I mean: For an async request, MDS should process it immediately. This
is important for preserving request ordering.

>
> > I don't see the harm in making the client wait until it gets a create
> > reply before sending a cap message. If we want to revert fbed7045f552
> > instead, we can do that, but it'll cause a regression until the MDS is
> > fixed [1]. Regardless, we need to either take this patch or revert that
> > one.
> >
> > I move that we take this patch for now to address the softlockups. Once
> > the MDS is fixed we could revert this and fbed7045f552 without causing a
> > regression.
> >
> > [1]: https://tracker.ceph.com/issues/54107
> >
> >
> > On Thu, 2022-06-09 at 10:15 +0800, Yan, Zheng wrote:
> > > The recent series of patches that add "wait on async xxxx" at various
> > > places do not seem correct. The correct fix should make mds avoid any
> > > wait when handling async requests.
> > >
> > >
> > > On Wed, Jun 8, 2022 at 12:56 PM Jeff Layton <jlayton@kernel.org> wrote:
> > > >
> > > > Currently, we'll call ceph_check_caps, but if we're still waiting on the
> > > > reply, we'll end up spinning around on the same inode in
> > > > flush_dirty_session_caps. Wait for the async create reply before
> > > > flushing caps.
> > > >
> > > > Fixes: fbed7045f552 (ceph: wait for async create reply before sending any cap messages)
> > > > URL: https://tracker.ceph.com/issues/55823
> > > > Signed-off-by: Jeff Layton <jlayton@kernel.org>
> > > > ---
> > > >  fs/ceph/caps.c | 1 +
> > > >  1 file changed, 1 insertion(+)
> > > >
> > > > I don't know if this will fix the tx queue stalls completely, but I
> > > > haven't seen one with this patch in place.
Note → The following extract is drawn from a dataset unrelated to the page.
3.35, 2.13], "O71": [9.49, 4.62, 8.88], "O76": [4.62, 1.31, 9.3], "O77": [7.31, 0.7, 0.76], "O90": [9.63, 7.19, 9.47], "O93": [9.21, 2.82, 10.86], "O95": [7.11, 3.45, 7.24], "Si98": [6.05, 0.48, 9.34], "Si103": [8.63, 5.98, 9.34], "Si104": [9.54, 3.0, 9.33], "Si110": [4.6, 4.15, 0.59], "C112": [8.64, 1.44, 8.7]}}, {"charge": "−1", "unpaired_electrons": 1, "carriers": "on or beside the defect", "lowest_of_the_charges_tried_at_fermi_levels": "above 2.96 eV and below 3.83 eV", "formation_energy_in_r2scan_ev": 9.44, "correction_included_in_hse06_ev": 0.21, "bonds_of_the_added_C": "Si at 1.83, Si at 1.85, Al at 1.93 Å", "atoms_with_most_spin": [{"atom": "C112", "spin": 0.77}], "unpaired_electrons_tried_in_either_method": [1], "starts": {"HSE06": 1, "r²SCAN": 20}, "largest_force_ev_per_angstrom": 0.011, "relaxed_positions_of_atoms_that_moved_over_0.15_angstrom": {"Al2": [7.52, 1.76, 7.2], "O33": [4.88, 3.17, 11.47], "O42": [0.57, 4.4, 11.4], "O44": [3.22, 5.13, 11.54], "O45": [7.09, 7.43, 0.63], "O53": [0.4, 0.33, 9.75], "O66": [0.13, 5.55, 1.88], "O67": [1.56, 5.67, 4.23], "O69": [1.73, 3.38, 2.12], "O71": [9.53, 4.61, 8.81], "O73": [7.69, 5.77, 10.59], "O90": [9.62, 7.17, 9.45], "O95": [7.05, 3.41, 7.26], "Si103": [8.64, 5.95, 9.3], "Si104": [9.61, 2.98, 9.22], "Si106": [6.52, 6.61, 11.35], "Si110": [4.56, 4.17, 0.6], "C112": [9.03, 1.47, 8.35]}}, {"charge": "−2", "unpaired_electrons": 0, "lowest_of_the_charges_tried_at_fermi_levels": "above 3.83 eV", "formation_energy_in_r2scan_ev": 12.46, "correction_included_in_hse06_ev": 0.92, "bonds_of_the_added_C": "Si at 1.79, Si at 1.79, Al at 1.89, Al at 2.28 Å", "unpaired_electrons_tried_in_either_method": [0], "starts": {"HSE06": 1, "r²SCAN": 9}, "largest_force_ev_per_angstrom": 0.02, "relaxed_positions_of_atoms_that_moved_over_0.15_angstrom": {"Al6": [8.06, 1.39, 10.7], "Al19": [3.57, 4.77, 7.79], "Al23": [0.61, 4.78, 8.08], "O30": [5.07, 4.62, 6.0], "O33": [4.86, 3.24, 11.49], "O36": [6.36, 1.44, 10.22], "O42": [0.58, 4.39, 11.43], "O44": [3.19, 5.17, 11.56], "O45": [7.12, 7.45, 0.59], "O53": [0.41, 0.31, 9.76], "O61": [5.31, 9.99, 10.43], "O66": [0.13, 5.57, 1.89], "O67": [1.48, 5.63, 4.28], "O69": [1.74, 3.4, 2.15], "O71": [9.54, 4.61, 8.79], "O73": [7.69, 5.76, 10.57], "O77": [7.6, 0.66, 0.76], "O90": [9.61, 7.17, 9.44], "O93": [9.0, 2.9, 10.78], "O95": [7.03, 3.4, 7.25], "Si103": [8.64, 5.93, 9.29], "Si104": [9.57, 2.95, 9.29], "Si106": [6.53, 6.62, 11.33], "C112": [8.89, 1.45, 8.58]}}], "notes_on_the_results": {"warnings": ["HSE06 often shares a hole between two O in silica, as at five of our six sites of Al there, where spin resonance finds it on one."]}}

I think it makes sense on its
> > > > own, either way.
> > > >
> > > > diff --git a/fs/ceph/caps.c b/fs/ceph/caps.c
> > > > index 0a48bf829671..5ecfff4b37c9 100644
> > > > --- a/fs/ceph/caps.c
> > > > +++ b/fs/ceph/caps.c
> > > > @@ -4389,6 +4389,7 @@ static void flush_dirty_session_caps(struct ceph_mds_session *s)
> > > >                 ihold(inode);
> > > >                 dout("flush_dirty_caps %llx.%llx\n", ceph_vinop(inode));
> > > >                 spin_unlock(&mdsc->cap_dirty_lock);
> > > > +               ceph_wait_on_async_create(inode);
> > > >                 ceph_check_caps(ci, CHECK_CAPS_FLUSH, NULL);
> > > >                 iput(inode);
> > > >                 spin_lock(&mdsc->cap_dirty_lock);
> > > > --
> > > > 2.36.1
> > > >
> >
> > --
> > Jeff Layton <jlayton@kernel.org>
diff mbox series

Patch

diff --git a/fs/ceph/caps.c b/fs/ceph/caps.c
index 0a48bf829671..5ecfff4b37c9 100644
--- a/fs/ceph/caps.c
+++ b/fs/ceph/caps.c
@@ -4389,6 +4389,7 @@  static void flush_dirty_session_caps(struct ceph_mds_session *s)
 		ihold(inode);
 		dout("flush_dirty_caps %llx.%llx\n", ceph_vinop(inode));
 		spin_unlock(&mdsc->cap_dirty_lock);
+		ceph_wait_on_async_create(inode);
 		ceph_check_caps(ci, CHECK_CAPS_FLUSH, NULL);
 		iput(inode);
 		spin_lock(&mdsc->cap_dirty_lock);